■ Required action ■
Lines that contain "estimate" are to be copied from the material, every one of them.

■ Raw data ■

Sc substituting for Ti at the 180° domain wall on (100) in tetragonal PbTiO3; biaxially clamped to SrTiO3 along a and b, defect charge state -1, located at (0.5, 0.5, 0.5) of the paraelectric parent cell, periodic wall area 65 Å² per defect, wall moved without bending; r²SCAN on r²SCAN+rVV10 geometries; "not checked against measurements; uncorrected for its images' field, which can attract the wall"; "E_b (wall step through the defect, easier direction) 0.200 eV; activation energy of the single wall step that crosses the defect, taken in the harder direction 0.201 eV; maximum cumulative energy rise as the domain wall passes the defect, easier direction 0.440 eV; overall barrier to wall passage through the defect, higher-barrier direction 0.440 eV"
Sr in place of Hf at the 180° domain wall on (010) in polar orthorhombic (Pca21) Hf0.5Zr0.5O2; with the tetragonal pattern reversed and the polar layers in register, which is locally Pbca, cations ordered in planes that alternate along c, charge -2, defect at (0, 0, 0) of the non-polar parent's cell, one defect per 53 Å² of wall, wall moving with oxygen crossing the cation plane; LDA on r²SCAN+rVV10 geometries; "not checked against measurements; uncorrected for its images' field, which can attract the wall"; "E_b (wall step through the defect, easier direction) 0.734 eV; activation energy of the single wall step that crosses the defect, taken in the harder direction 0.826 eV; maximum cumulative energy rise as the domain wall passes the defect, easier direction 0.902 eV; overall barrier to wall passage through the defect, higher-barrier direction 0.993 eV"
wurtzite AlN with Ti replacing Al at the 180° domain wall on (10-10); zigzag IDB*, defect charge +1 e, 1 defect/93 Å² of domain wall, wall constrained to stay flat while moving; HSE06 on r²SCAN+rVV10 geometries; "not checked against measurements; uncorrected for its images' field, which can attract the wall"; "E_b (wall step through the defect, easier direction) 2.797 eV; activation energy of the single wall step that crosses the defect, taken in the harder direction 2.835 eV; maximum cumulative energy rise as the domain wall passes the defect, easier direction 3.147 eV; overall barrier to wall passage through the defect, higher-barrier direction 3.192 eV"
O-bound H⁺ at the 180° DW on (100) in o-ZrO2 (Pca2_1); with the tetragonal pattern reversed and the polar layers in register, charge +1, defect at (0.25, 0.75, 0.25) of the non-polar parent's cell, 3-fold O site, one defect per 51 Å² of wall, wall moving with oxygen crossing the cation plane; HSE06 on r²SCAN+rVV10 geometries; "not checked against measurements; uncorrected for its images' field, which can attract the wall"; "E_b (wall step through the defect, easier direction) 0.000 eV; activation energy of the single wall step that crosses the defect, taken in the harder direction 0.185 eV; maximum cumulative energy rise as the domain wall passes the defect, easier direction 0.429 eV; overall barrier to wall passage through the defect, higher-barrier direction 0.433 eV"
Mg on the Hf sublattice paired with a missing O atom at the 180° ferroelectric domain wall on (010) in polar orthorhombic (Pca2₁) Hf0.5Zr0.5O2; cations ordered in alternating (001) layers, Pbca-type wall reversing the tetragonal pattern but keeping polar-layer registry, q = 0 complex involving a 3-coordinate O site, at (0, 0, 0) and (0.25, -0.25, 0.25) in the paraelectric parent cell, one per 53 Å² of wall, switching path with O going through the cation plane; LDA on r²SCAN+rVV10 geometries; not checked against measurements; "E_b (wall step through the defect, easier direction) 0.885 eV; activation energy of the single wall step that crosses the defect, taken in the harder direction 0.983 eV; maximum cumulative energy rise as the domain wall passes the defect, easier direction 0.950 eV; overall barrier to wall passage through the defect, higher-barrier direction 0.983 eV; pristine-wall migration barrier for the same area of wall 0.766 eV"
wurtzite AlN with Zn replacing Al at the 180° domain wall on (21-30); IDB* domain wall, kink-to-kink distance 2½ cells, step carried by the kinks already present, charge state q = -1, planar defect density of 1 per 82 Å² of wall; r²SCAN on r²SCAN+rVV10 geometries; "not checked against measurements; uncorrected for its images' field, which can attract the wall"; "E_b (wall step through the defect, easier direction) 0.937 eV; activation energy of the single wall step that crosses the defect, taken in the harder direction 0.943 eV; maximum cumulative energy rise as the domain wall passes the defect, easier direction 1.173 eV; overall barrier to wall passage through the defect, higher-barrier direction 1.198 eV"
N-doped 180° (010) domain wall (N on the O site) in the polar orthorhombic Pca2_1 phase of ZrO2; opposite tetragonal-mode signs in the two domains, no polar-layer offset (locally Pbca), q = -1, defect at nonpolar parent coordinates (0.25, 0.75, 0.25), 3-coordinate O site, 54 Å² of DW per defect, DW motion with O crossing the cation plane; HSE06 on r²SCAN+rVV10 geometries; "not checked against measurements; uncorrected for its images' field, which can attract the wall"; "E_b (wall step through the defect, easier direction) 0.734 eV; activation energy of the single wall step that crosses the defect, taken in the harder direction 0.794 eV; maximum cumulative energy rise as the domain wall passes the defect, easier direction 0.831 eV; overall barrier to wall passage through the defect, higher-barrier direction 0.853 eV"
O-bound H⁺ at the 180° DW on (100) in o-Hf0.5Zr0.5O2 (Pca2_1); X_2^- mode keeps its sign across the DW, polar layers unshifted, [001] layered cation ordering, q = +1, O_4c site at (0.25, 0.25, 0.25) in the nonpolar reference cell, 1 defect/51 Å² of DW, DW motion by O shifts inside the cation tetrahedra; PBEsol on r²SCAN+rVV10 geometries; "not checked against measurements; the proton changes its anion as the wall passes; the fixed cell favours places midway through a step; depends on the cell's width; a lower path may be missing; a well on the path isn't counted; uncorrected for its images' field, which can attract the wall; the defect changes its form as the wall passes"; "E_b (wall step through the defect, easier direction) 0.293 eV; activation energy of the single wall step that crosses the defect, taken in the harder direction 0.345 eV"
Computed values

formula; space group; system; method; result
WOCl₃; C2; transition: Néel; r²SCAN+U+rVV10 fit to orders; Curie-Weiss temperature by the fit to orders -6 K
Cs2NiPdF6; P4/mmm; transition: Néel; r²SCAN+U fit to orders; Curie-Weiss temperature by the fit to orders -672 K
VCrLiSe₃; R3̄; transition: Curie; r²SCAN+rVV10 fit to orders; Curie-Weiss temperature by the fit to orders -155 K
KBiFe2O5; P4/mmm; transition: Néel; r²SCAN+U fit to orders; "Curie-Weiss temperature by the fit to orders -1262 K; magnon bandwidth by the fit to orders 112 meV; magnon speed by the fit to orders 33.8 km/s"
Mn₉O₈Cl₂; P4̄m2; transition: Curie; r²SCAN fit to orders; Curie-Weiss temperature by the fit to orders -1642 K
Mo₂TiMgO₆; Imm2; transition: Néel; r²SCAN+U fit to orders; "Curie-Weiss temperature by the fit to orders -156 K; magnon bandwidth by the fit to orders 21 meV; magnon speed by the fit to orders 6.8 km/s"
HfCr₂MgN₄; P2/m; transition: Néel; r²SCAN fit to orders; Curie-Weiss temperature by the fit to orders -797 K
NiSr₂O₂Cl₂; I4/mmm; transition: Néel; r²SCAN+U fit to orders; "Curie-Weiss temperature by the fit to orders -436 K; magnon bandwidth by the fit to orders 88 meV; magnon speed by the fit to orders 37.7 km/s"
Calculated properties

Q: What does PBEsol give for Hf2SiN4 in Fd-3m, no. 227 (fixed Ge2SiN4 cell)?
A: The νH is 0.379, the vL (polycrystal) is 7.976 km/s, the speed of sound (shear waves, polycrystal) is 3.523 km/s and the θD from the mean sound velocity is 561.1 K.

Task: estimate the WC result for L12 Ag3Au in Pm-3m (on the lattice of Ag3In).
Answer: νH 0.365, vL (polycrystal) 3.299 km/s, speed of sound (shear waves, polycrystal) 1.521 km/s and θD from the mean sound velocity 194.4 K

Task: estimate the r²SCAN result for Ca3AsCl3 in Pm-3m, no. 221.
Answer: νH 0.223, vL (polycrystal) 5.492 km/s, speed of sound (shear waves, polycrystal) 3.278 km/s and θD from the mean sound velocity 359.4 K

Q: What does PBEsol give for cubic CdCsBr3?
A: The νH is 0.301, the vL (polycrystal) is 3.119 km/s, the speed of sound (shear waves, polycrystal) is 1.663 km/s and the θD from the mean sound velocity is 172.3 K.

Q: What does PBEsol give for CdCsI3 in Pm-3m, no. 221?
A: The νH is 0.302, the vL (polycrystal) is 2.698 km/s, the speed of sound (shear waves, polycrystal) is 1.436 km/s and the θD from the mean sound velocity is 138.7 K.

Task: estimate the PBE result for AlAgCs2F6 in Fm-3m, no. 225.
Answer: νH 0.391, vL (polycrystal) 3.270 km/s, speed of sound (shear waves, polycrystal) 1.385 km/s and θD from the mean sound velocity 180.5 K

Task: estimate the r²SCAN result for GeS in Fm-3m (on the lattice of GeSe).
Answer: νH 0.132, vL (polycrystal) 4.932 km/s, speed of sound (shear waves, polycrystal) 3.211 km/s and θD from the mean sound velocity 372.9 K

Q: What does PBEsol give for zinc-blende BP?
A: The νH is 0.137, the Vickers hardness predicted by an empirical model is 24.61 GPa, the vL (polycrystal) is 11.37 km/s, the speed of sound (shear waves, polycrystal) is 7.373 km/s and the θD from the mean sound velocity is 1065 K.
When it is measured, the Poisson's ratio is 0.19, the Vickers hardness is 33 GPa (indentation) and the Debye temperature is 985 K.

Task: estimate the PBE result for half-Heusler FeVSb.
Answer: νH 0.335, vL (polycrystal) 5.524 km/s, speed of sound (shear waves, polycrystal) 2.753 km/s and θD from the mean sound velocity 363.7 K

Q: What does PBE give for BeCo2Ti in Fm-3m, no. 225?
A: The νH is 0.270, the vL (polycrystal) is 7.033 km/s, the speed of sound (shear waves, polycrystal) is 3.948 km/s and the θD from the mean sound velocity is 590.3 K.

Task: estimate the PBEsol result for IrVSi in F-43m, no. 216.
Answer: νH 0.333, vL (polycrystal) 5.793 km/s, speed of sound (shear waves, polycrystal) 2.898 km/s and θD from the mean sound velocity 388.9 K

Task: estimate the r²SCAN result for CdS in F-43m, no. 216 (fixed CdSe cell).
Answer: νH 0.254, vL (polycrystal) 3.750 km/s, speed of sound (shear waves, polycrystal) 2.152 km/s and θD from the mean sound velocity 232.4 K
In experiments on unstrained CdS (P63mc), the transverse speed of sound is 1.8 km/s (300 K). In experiments on unstrained CdS (hexagonal, P63mc), the Poisson's ratio is 0.38 (293 K, polycrystal average from single-crystal data). In experiments on unstrained CdS (hexagonal, point group 6mm, P63mc), the longitudinal speed of sound is 4.5 km/s (single crystal, extensional mode). In experiments on unstrained CdS (wurtzite, P63mc), the Debye temperature is 219.32 K (from elastic constants).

Calculated properties

When GeTiO₃ (Amm2, orthorhombic) is calculated with r2SCAN (remark: doubtful), the m_e* is 1.21 m₀.
When Ni₂Rh₂Al₅Si₃ (Fmm2, orthorhombic) is calculated with PET-OMat-S (machine-learned potential), the isotropic shear modulus μ (Hill approximation) is 37.89 GPa, the Hill-averaged Young's modulus is 103.5 GPa, the Poisson's ratio (Voigt–Reuss–Hill average) is 0.366, the isotropic aggregate V_P is 6.023 km s⁻¹, the v_t (polycrystal) is 2.770 km s⁻¹ and the Θ_D (elastic) is 375.1 K.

According to r2SCAN+rVV10, MoTeS [R3m, #160] has a mean Bader basin volume (Mo) of 14.3 Å³, a mean Bader basin volume (Te) of 27.3 Å³ and a mean Bader basin volume (S) of 22.3 Å³.
At the r2SCAN level, LaZnGeF [P4/nmm, #129] shows a plasma frequency of 1.66 eV, a rms Fermi velocity of 5.09 ×10⁵ m/s, a resistivity times mean free path of 98.2 ×10⁻¹⁶ Ω m², a lowest plasma frequency of 0.48 eV, a highest plasma frequency of 2.00 eV and a resistivity times mean free path along best axis of 67.6 ×10⁻¹⁶ Ω m².
According to HSE06, C14H8CdN4O4 [P21/c] has a theoretical least direct gap of 4.55 eV and a theoretical band gap with spin-orbit coupling of 4.40 eV.
According to r2SCAN+rVV10, Ag5PTe2Se4 [Amm2] has a field gradient Vzz (P) of 0.67 ×10²¹ V/m², a field gradient's asymmetry (P) of 0.74, a field gradient Vzz (Te) of 47.3 ×10²¹ V/m² and a field gradient's asymmetry (Te) of 0.31.
According to r2SCAN, Ti2Mn4Al3 [P-3m1] has a formation energy of -0.31 eV/atom.
According to r2SCAN, PuGa6 [P4/nbm] has a largest spin moment within a sphere of 5.21 μB.
According to r2SCAN, Mg4Ir7Sb6 [Im-3m] has a states at Fermi level with spin-orbit coupling of 0.24 per eV per atom.
At the r2SCAN+rVV10 level, NiCoS4 [P2/m] shows a states at the Fermi level of 0.26 per eV per atom.
According to HSE06, CdSnP₁₄ [Pnma, #62] has a theoretical band gap with spin-orbit coupling of 2.02 eV.
At the r2SCAN with spin–orbit coupling level, CdI2-type magnesium iodide [P3̄m1, #164] shows a valence spin splitting of 0.00 meV, a valence spin splitting coefficient α of 0.00 eV Å, a conduction spin splitting of 0.00 meV and a conduction spin splitting coefficient α of 0.00 eV Å.
According to r2SCAN+U+rVV10, Ni(UO2)2(AsO4)2·12H2O [P-1] has a quadrupole coupling size (As) of 6.02 MHz and a highest NQR line (As) of 3.10 MHz.
At the r2SCAN level, FePt2 [Cmcm] shows an interband ε2 (0.5 eV) of 85, an interband ε2 (0.75 eV) of 49, an interband ε2 (1 eV) of 42, an interband ε2 (1.25 eV) of 39, an interband ε2 (1.5 eV) of 38 and an interband ε2 (2 eV) of 32.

Q: What does r2SCAN give for Mg2Cd4TeSSe4 (C2/m)?
A: The mean interatomic distance between sulfur and its 6 nearest neighbouring atoms is 2.751 angstrom and the mean interatomic distance between tellurium and its 6 nearest neighbouring atoms is 2.959 angstrom.

Q: What does HSE06 give for Sr4SeTe2S (Cmmm)?
A: The mean interatomic distance between sulfur and its 6 nearest neighbouring atoms is 3.187 angstrom.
Tl2CO3 in No. 193 / MACE-MPA-0 (machine-learned potential) / elastic stiffness coefficient c11: 37.45 GPa / elastic stiffness coefficient c12: 44.90 GPa / elastic stiffness coefficient c13: 25.07 GPa / elastic stiffness coefficient c33: 44.22 GPa / elastic stiffness coefficient c44: 7.73 GPa
K2PbSnO3 in No. 5, biaxially strained by +2% in the (001) plane, cell otherwise fixed / PBEsol / ΔE vs. the undeformed cell: 2.288 meV/atom / average in-plane stress (σ_xx + σ_yy)/2 (tensile > 0): 1.054 GPa
β-Zr / LDA (VWN) / electronic density of states near the Fermi level (within about 0.2 eV): 1.837 states/eV per atom / mean Fermi speed: 4.028 10⁵ m/s
InN in No. 216, biaxially strained by -3% in the (001) plane, cell otherwise fixed / PET-OMat-S (machine-learned potential) (remark: without LO-TO splitting) / highest optical phonon frequency at Γ: 488 cm-1; vs experiment: InN (F-43m): highest zone-centre phonon = 457 cm⁻¹ (film, Raman scattering)
Na6ZnSn2 in C2/m / r²SCAN / atomic volume: 27.8 Å³ per atom; vs experiment: volume = 28.26 Å³/atom (293 K, diffraction)
K2As2SnS6 in No. 147 / HSE06@PBE / theoretical band gap: 2.01 eV; vs experiment: band gap = 1.89 eV (powder, diffuse reflectance)
RuCoNi2 in No. 216, at the lattice parameters of MnCoNi2 / PBEsol / mean Fermi speed: 1.588 10⁵ m/s / spin polarization near E_F: 6.99 % / highest spin moment of any atom: 1.569 μ_B
PtCoO2 delafossite / PBEsol / mean Fermi speed: 5.983 10⁵ m/s
PtAu7 in No. 225 / PBE / atomic volume: 17.6 Å³ per atom
HfLu in P-6m2, on the lattice of HfZr / PBE / theoretical band gap: 0.00 eV
TaVS2Se2, sheet, at the lattice parameters of TaNbS2Se2 / PBEsol / vacuum work function: 5.13 eV
HfTi3C2N2 in Pmm2, +3% uniaxial strain along [010], other dimensions held / PET-OMAD-S (machine-learned potential) / ΔE vs. the undeformed cell: 14.82 meV/atom / uniaxial stress σ (positive in tension): 14.65 GPa
Ta2O5 in No. 59 / PBE (remark: doubtful: it includes the strain energy of another functional's geometry) / E_form: -2.80 eV/atom; vs experiment: Ta2O5 (phase not stated): formation enthalpy = -2040 kJ/mol (298 K)
ordered Ta0.5Nb0.5Ru3 in No. 123, (100) in-plane biaxial strain of -0.75% / PBEsol / cell length c: 7.621 Å / density ρ: 12.87 g/cm³ / mean nearest-neighbour distance: 2.701 Å / smallest first-neighbour distance of ruthenium: 2.701 Å / longest Ru bond length in the first coordination shell: 2.730 Å / strain along the (100) plane normal: 0.824 %
CdHgAsBr in R3m, -2.4% uniaxial strain along [0001] / PET-OMat-S+D3(BJ) (machine-learned potential) / ΔE vs. the undeformed cell: 2.302 meV/atom / uniaxial stress σ (positive in tension): -0.987 GPa
WS2, sheet, biaxially strained in plane by +1% / PBEsol / lowest optical phonon frequency at Γ (imaginary shown as negative): 292.5 cm-1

Computed values

Calculations on CdHgSSe in P3m1 (+2% biaxial strain in the (0001) plane) with LDA (remark: without LO-TO splitting) yield a top zone-centre optical mode of 251 1/cm. Measurements on Si0.5Ge0.5 (diamond-type random alloy, Fd-3m) find a highest zone-centre phonon of 490 cm⁻¹ (film, 300 K, Raman scattering). Calculations on zincblende SiGe with PET-MAD-S 1.6 (machine-learned potential) (remark: without LO-TO splitting) yield a top zone-centre optical mode of 411 1/cm. With EAM (force field), we obtain for L12 PdAu3 in Pm-3m (uniaxial strain ε = +3% along [001]) (remark: without LO-TO splitting) a top zone-centre optical mode of 146 1/cm. With SevenNet-l3i5 (machine-learned potential), we obtain for In4Al3GaS12 in R3 (remark: without LO-TO splitting) a top zone-centre optical mode of 346 1/cm. Calculations on SnSiGe2 in P3m1 (+2% biaxial strain in the (0001) plane) with PET-OMAD-S (machine-learned potential) (remark: without LO-TO splitting) yield a top zone-centre optical mode of 332 1/cm. Calculations on K2SrCdSb2 in Pmc21 with GGA-PBEsol (remark: without LO-TO splitting) yield a top zone-centre optical mode of 152 1/cm. Calculations on Hg2SSe in P3m1 ((0001) plane strained biaxially by +2.4%) with GGA-PBEsol (remark: without LO-TO splitting) yield a top zone-centre optical mode of 235 1/cm. Calculations on Ge2SnTiO6 in P4mm with GGA-PBEsol (remark: without LO-TO splitting) yield a top zone-centre optical mode of 868 1/cm.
Crystal	Symmetry	Functional	Result
V5W4Fe	P4/mmm	DFT (r2SCAN)	Im ε_inter at ħω = 0.5 eV 88; Im ε_inter at ħω = 0.75 eV 54; Im ε_inter at ħω = 1 eV 44; Im ε_inter at ħω = 1.25 eV 40; Im ε_inter at ħω = 1.5 eV 30; Im ε_inter at ħω = 2 eV 25
Cu2 La1 Zn2	I4/mmm, tetragonal	DFT (r2SCAN)	Im ε_inter at ħω = 3 eV 7.7; Im ε_inter at ħω = 5 eV 5.4
C8H12N12	P2_1/c, monoclinic	r²SCAN+rVV10	m_e* 8.60 m0
MoGa2	Cmcm	DFT (r2SCAN)	optical dielectric constant (real part, 633 nm) 15; imaginary relative permittivity (2nk) at 633 nm 13
C4 N3 O1 Ti8	R-3m, rhombohedral	DFT (r2SCAN)	nearest-neighbour bond length d(Ti–C) 2.09 Å; nearest-neighbour bond length d(Ti–N) 2.15 Å; nearest-neighbour bond length d(Ti–O) 2.20 Å
Pt2 Se3 Zn1	P-3m1, trigonal	DFT (r2SCAN)	density of electronic states at ε_F 0.096 per eV per atom
Am1 La4 N5	I4, tetragonal	DFT (r2SCAN)	V_zz(La) -5.06 ×10²¹ V/m²; EFG asymmetry parameter η at the La site 0.80; size of the La NMR quadrupolar coupling C_Q 25.2 MHz; highest NQR transition frequency for La 5.03 MHz
Ca2 S4 Sn1	Cmmm, orthorhombic	r²SCAN+rVV10	energy spacing of the two uppermost valence bands 0.13 eV
Hf1 Mg1 Zn2	P4/mmm, tetragonal	DFT (r2SCAN)	enthalpy of formation -0.17 eV per atom
AgCd3Hf3F20	P63/m	DFT (r2SCAN)	electron DOS mass m_de 4.5 m0; N_c at 300 K 2.4e+20 cm⁻³; spacing of the two lowest conduction bands in the spin channel of the CBM 4.50 eV; hole mass 0.62 m0; valence-band density-of-states effective mass 4.1 m0; effective density of states in the valence band at 300 K 2.1e+20 cm⁻³
Ca1 In2 O4	Fd-3m, cubic	DFT (r2SCAN)	m_e* 0.32 m0
Cs1 F6 Ge1 Tl1	P312, trigonal	DFT (r2SCAN)	V_zz(Cs) 0.80 ×10²¹ V/m²; EFG asymmetry parameter η at the Cs site 0.00; size of the Cs NMR quadrupolar coupling C_Q 0.066 MHz; highest NQR transition frequency for Cs 0.014 MHz; V_zz(Tl) 11.9 ×10²¹ V/m²; EFG asymmetry parameter η at the Tl site 0.00
F7 Ru1 Xe1	P2_1/c, monoclinic	r²SCAN+rVV10 shifted to the HSE06 gap	direct absorption edge (α = 1 μm⁻¹) 3.59 eV; calculated absorption onset relative to the band gap 0.00 eV; direct absorption edge (α = 10 μm⁻¹) 4.58 eV; α at 589 nm (direct transitions only) 0.00 per μm; theoretical maximum power conversion efficiency of a 0.5 μm thick solar cell from direct absorption 0.7 %
Co1 Cr1 Rb2 Se4	Fddd, orthorhombic	hybrid DFT (HSE06)	calculated band gap 1.21 eV
Ge3 Y1	Cmcm, orthorhombic	DFT (r2SCAN)	bulk modulus B_0 80 GPa
Heusler TiMnCo2	Fm-3m, cubic	DFT (r2SCAN)	optical reflectivity R at 450 nm 58 %; optical reflectivity R at 550 nm 54 %; optical reflectivity R at 633 nm 55 %; optical reflectivity R at 650 nm 55 %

■ Task result ■
Task: estimate the WC result for L12 Ag3Au in Pm-3m (on the lattice of Ag3In).
Task: estimate the r²SCAN result for Ca3AsCl3 in Pm-3m, no. 221.
Task: estimate the PBE result for AlAgCs2F6 in Fm-3m, no. 225.
Task: estimate the r²SCAN result for GeS in Fm-3m (on the lattice of GeSe).
Task: estimate the PBE result for half-Heusler FeVSb.
Task: estimate the PBEsol result for IrVSi in F-43m, no. 216.
Task: estimate the r²SCAN result for CdS in F-43m, no. 216 (fixed CdSe cell).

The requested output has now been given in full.